The successful bidder for the franchise for South Eastern Trains will be required to provide new rolling stock, according to Mr Salmon, who said: "I am inviting bids on the basis of a 15-year franchise, which requires replacement within three years of South Eastern's slam-door rolling stock." Normally franchises are for seven years which does not allow sufficient time for bidders to buy new trains.
The existing trains, some of which date back to 1957, are likely to reach the end of the line by 1999. The franchise is expected to be awarded by the end of the summer. Opponents of privatisation, point out that British Rail would have bought new trains for the line by now but was prevented from doing so by the privatisation process.

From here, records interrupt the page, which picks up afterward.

Simulation summary

With PBEsol ΔSCF on HSE06 geometries, we obtain for an N atom (bonded to 2 Si at 1.74 to 1.75 Å and 1 Ga at 1.92 Å; 3.0 Å from the defect's centre; 1.1 Å into the amorphous Si3N4 from the interface at the Ga face (0001) of GaN) at an N vacancy (charge 0; spin moment 1 μB; 1.4 Å into the GaN from the interface at the Ga face (0001) of GaN) in a stack of Si3N4 on polar-face GaN (remark: atoms' shifts narrowly missed their lab check; one small model of the interface; the mean of any spin-split line) an EB(N 1s, with defect) − EB(N 1s, same atom without defect) of -0.06 eV.
With RPBE ΔSCF on r2SCAN+rVV10 geometries, we obtain for an N atom (in C3H2CoNO4; bonded to H, O and Co, and to Ru of the surface) of reacted Co(CO)3(NO) (turned into C3HCoNO4 (with H from the slab, on H and Ru)) on H_fcc/Ru(0001) at θ_H = 1 (coverage 0.99 per nm²) (remark: not checked against measurements; other products may be lower) a N 1s CLS with the bare substrate's work function added, vs. gaseous Co(CO)3(NO) (N site bonded to O and Co) of -4.07 eV.
Calculations on an N atom (bonded to 2 H and C, and to Mo of the surface) of intact adsorbed aniline on bare Mo(110) (coverage 0.89 per nm²) with r2SCAN ΔSCF on r2SCAN+rVV10 geometries (remark: not checked against measurements) yield a core-level N 1s binding-energy shift (relative to N bonded to 2 H and C in gaseous aniline, after adding the adsorbate-free surface's work function) of -0.12 eV, an initial-state part of the N 1s shift (relative to N bonded to 2 H and C in gaseous aniline, after adding the adsorbate-free surface's work function) of 2.58 eV and a final-state (screening) part of the N 1s shift (relative to N bonded to 2 H and C in gaseous aniline, after adding the adsorbate-free surface's work function) of -2.70 eV.
With RPBE ΔSCF on r2SCAN+rVV10 geometries, we obtain for an N atom (in C6H18N3Si; bonded to 2 C and Si, and to Ru of the surface) of reacted SiH(NMe2)3 (split into C6H18N3Si (on Ru) and H (on Ru)) on bare RuAl(110) (coverage 1.00 per nm²) (remark: not checked against measurements; other products may be lower) a N 1s core-electron binding energy shift (ΔCEBE) from N attached to 2 C and one Si in gaseous (Me2N)3SiH, with the substrate's pre-adsorption work function φ added of -0.33 eV.
With r2SCAN ΔSCF, we obtain for a nearest-neighbor B_Al–O_N pair in 2H-aluminium nitride (charge +1, atom: N with 1 B at 1.53 Å and 3 Al at 1.96 to 1.98 Å, 1.5 Å from the defect) (remark: such values missed their lab check) a N 1s core-level shift relative to the perfect crystal of 1.30 eV, an initial-state contribution to the N 1s core-level shift relative to the perfect crystal of 1.35 eV and a final-state contribution to the N 1s core-level shift relative to the perfect crystal of -0.05 eV.
With r2SCAN ΔSCF, we obtain for Ga_Si in β-trisilicon tetranitride (charge -1, atom: N with 2 Si at 1.68 Å and 1 Ga at 1.88 Å, 1.9 Å from the defect) (remark: such values missed their lab check) a nitrogen 1s core-electron binding energy minus its value at the same site in the defect-free lattice of -1.31 eV, a N 1s core-level binding energy shift relative to the average over N sites in the perfect crystal of -1.21 eV, a N 1s initial-state CLS vs. the equivalent site in defect-free bulk of -1.20 eV and a core-hole screening component of the nitrogen 1s XPS chemical shift vs. the same crystallographic site in the defect-free crystal of -0.11 eV.
Calculations on an N atom (in C11H24N3Zr; bonded to H, 2 C and Zr; donating an H bond to O) of reacted ZrCp(NMe2)3 (turned into C11H24N3Zr (with H from the slab, on O)) on a-SiO2 with OH coverage of 4.1 nm⁻² (coverage 0.69 per nm²) with r2SCAN ΔSCF on r2SCAN+rVV10 geometries (remark: not checked against measurements; one small patch, and a learned potential made the glass; the surface is metastable, as it has a lower form; other products may be lower) yield a N 1s XPS peak shift on the binding-energy scale, referenced to the N site bonded to 2 C and Zr in the gas-phase ZrCp(NMe2)3 precursor of 1.87 eV, an initial-state part of the N 1s shift (relative to N bonded to 2 C and Zr in gaseous ZrCp(NMe2)3) of 1.77 eV and a final-state (screening) part of the N 1s shift (relative to N bonded to 2 C and Zr in gaseous ZrCp(NMe2)3) of 0.10 eV.
Calculations on an N atom (in C4H12N2Sn; bonded to 2 C and Sn; N-C 1.45 Å, N-Sn 2.02 Å) of reacted Sn(NMe2)4 (split into C4H12Cl2N2Sn (with Cl2 from the slab, with no bond to the surface) and 2 × C2H6N (on Si)) on Cl/Si(100)-(2×1) (1 ML, one Cl per dimer atom) (coverage 0.85 per nm²) with PBEsol ΔSCF on r2SCAN+rVV10 geometries (remark: not checked against measurements; other products may be lower) yield a N 1s binding energy shift with respect to N bound to 2 C and one Sn in gas-phase TDMASn of -0.06 eV.
Calculations on P_Ga in wurtzite gallium(III) nitride (charge +2, atom: N with 1 P at 1.69 Å and 3 Ga at 2.07 to 2.08 Å, 1.7 Å from the defect) with r2SCAN ΔSCF (remark: such values missed their lab check) yield a N 1s core-level shift relative to the perfect crystal of 1.80 eV, an initial-state contribution to the N 1s core-level shift relative to the perfect crystal of 1.73 eV and a final-state contribution to the N 1s core-level shift relative to the perfect crystal of 0.07 eV.
With PBEsol ΔSCF on HSE06 geometries, we obtain for an N atom (bonded to 3 Si at 1.71 to 1.75 Å; 2.2 Å from the defect's centre; 0.3 Å into the amorphous Si4O5N2 from the interface) at interstitial H (charge -1; 1.9 Å into the Si from the interface) in a stack of Si4O5N2 film on the Si(001) substrate (remark: atoms' shifts narrowly missed their lab check; one small model of the interface) an EB(N 1s, with defect) − EB(N 1s, same atom without defect) of -0.98 eV, an initial-state part of the defect-induced N 1s BE shift (same atom, with vs. without the defect) of -0.98 eV and a final-state (screening) contribution to the N 1s binding energy shift relative to the same atom in the defect-free structure of 0.00 eV.
With PBEsol ΔSCF on r2SCAN geometries, we obtain for B_N in cubic boron nitride (charge -2, atom: N with 4 B at 1.52 to 1.60 Å, 2.6 Å from the defect) (remark: such values missed their lab check) a N 1s core-level shift relative to the perfect crystal of -1.62 eV.
With HSE06 ΔSCF, we obtain for an N atom (bonded to 1 H at 1.02 Å, 2 Si at 1.82 Å and 1 Ga at 2.01 Å; bonded to the added H; 1.2 Å into the amorphous Si3N4 from the interface at the metal face (0001) of Al0.25Ga0.75N) at interstitial H (charge +1; 1.5 Å into the amorphous Si3N4 from the interface at the metal face (0001) of Al0.25Ga0.75N) in a stack of Si3N4 on polar-face Al0.25Ga0.75N (remark: atoms' shifts narrowly missed their lab check; one small model of the interface; includes this model's interface dipole) a N 1s CLS vs. the mean BE in the defect-free Al0.25Ga0.75N interior of 2.25 eV.
Calculations on an N atom (in C3H8HfN; bonded to 2 C and Hf) of the adsorbed product of the step O-H* + (O)2Hf(NEtMe)2* → (O)3Hf(NEtMe)* + HNEtMe (earlier: Hf(NEtMe)4 binds at O-H and loses NEtMe as HNEtMe, then the grafted group loses NEtMe as HNEtMe to another O-H) on hydroxylated α-Al2O3(0001), with 15.3 bridging OH per nm² (coverage 0.73 per nm²) with PBEsol ΔSCF on r2SCAN+rVV10 geometries (remark: not checked against measurements; the product may have lower forms) yield a N 1s BE shift with respect to N attached to 2 C and one Hf in gas-phase tetrakis(ethylmethylamino)hafnium of -1.17 eV.
With r2SCAN ΔSCF on r2SCAN+rVV10 geometries, we obtain for an N atom (bonded to 2 C and Ta; N-C 1.45 to 1.47 Å, N-Ta 2.06 Å) of intact adsorbed Ta(NMe2)5 on bare Ir(111) (coverage 0.98 per nm²) (remark: not checked against measurements; partly dissociated, with a bond stretched by over 18%) a core-level N 1s binding-energy shift (relative to N bonded to 2 C and Ta in gaseous Ta(NMe2)5, 1.44, 1.45 and 2.03 Å from its heavy neighbours, after adding the adsorbate-free surface's work function) of 0.54 eV, an initial-state part of the N 1s shift (relative to N bonded to 2 C and Ta in gaseous Ta(NMe2)5, 1.44, 1.45 and 2.03 Å from its heavy neighbours, after adding the adsorbate-free surface's work function) of 2.55 eV and a final-state (screening) part of the N 1s shift (relative to N bonded to 2 C and Ta in gaseous Ta(NMe2)5, 1.44, 1.45 and 2.03 Å from its heavy neighbours, after adding the adsorbate-free surface's work function) of -2.01 eV.
With PBEsol ΔSCF on r2SCAN+rVV10 geometries, we obtain for an N atom (bonded to 2 C and Si) of intact adsorbed SiH(NMe2)3 on bare, unpassivated amorphous InGaZnO4 (coverage 0.86 per nm²) (remark: not checked against measurements; one small patch, and a learned potential made the glass; at best metastable, as a reacted form is lower; a bond of the surface opens) a N 1s core-level shift (CLS) referenced to N with 2 C and one Si as bonded neighbors in the free tris(dimethylamino)silane (3DMAS) molecule of 0.33 eV.
Calculations on an N atom (bonded to 2 C and Zr, and to Si of the surface; one of 3 alike) of intact adsorbed Zr(NMe2)4 on Si-terminated bare CoSi2(111) surface (outermost trilayer Si-Co-Si) (coverage 0.91 per nm²) with RPBE ΔSCF on r2SCAN+rVV10 geometries (remark: not checked against measurements) yield a N 1s XPS chemical shift vs. N bonded to 2 C and Zr in gas-phase Zr[N(CH3)2]4 (adsorbate-free surface work function added) of 1.16 eV.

Network South East was to have received 100 new Networker trains between 1995 and 1997, many of which would have been for South Eastern, but the order was not proceeded with because of uncertainty over privatisation. Jonathan Bray, co-ordinator of the Save Our Railways campaign, said: "The whole plant at ABB York [now Adtranz] has now been closed down because of the failure to proceed with the order. It is unclear who will now be able to build these trains."
The line runs from London's Charing Cross, Victoria and Cannon Street stations to destinations including Hastings, Ashford, Folkestone, Dover and Margate.
Mr Bray said the trains would have had to be replaced anyway and that commuters on South West Trains and Network SouthCentral - which also needed new trains - were not getting any new fleets but those franchises "were not issued just before a key Commons debate".
A Kent MP, Sir Keith Speed, has been one of the Tory waverers over rail privatisation partly because of the delay over replacing the old rolling stock.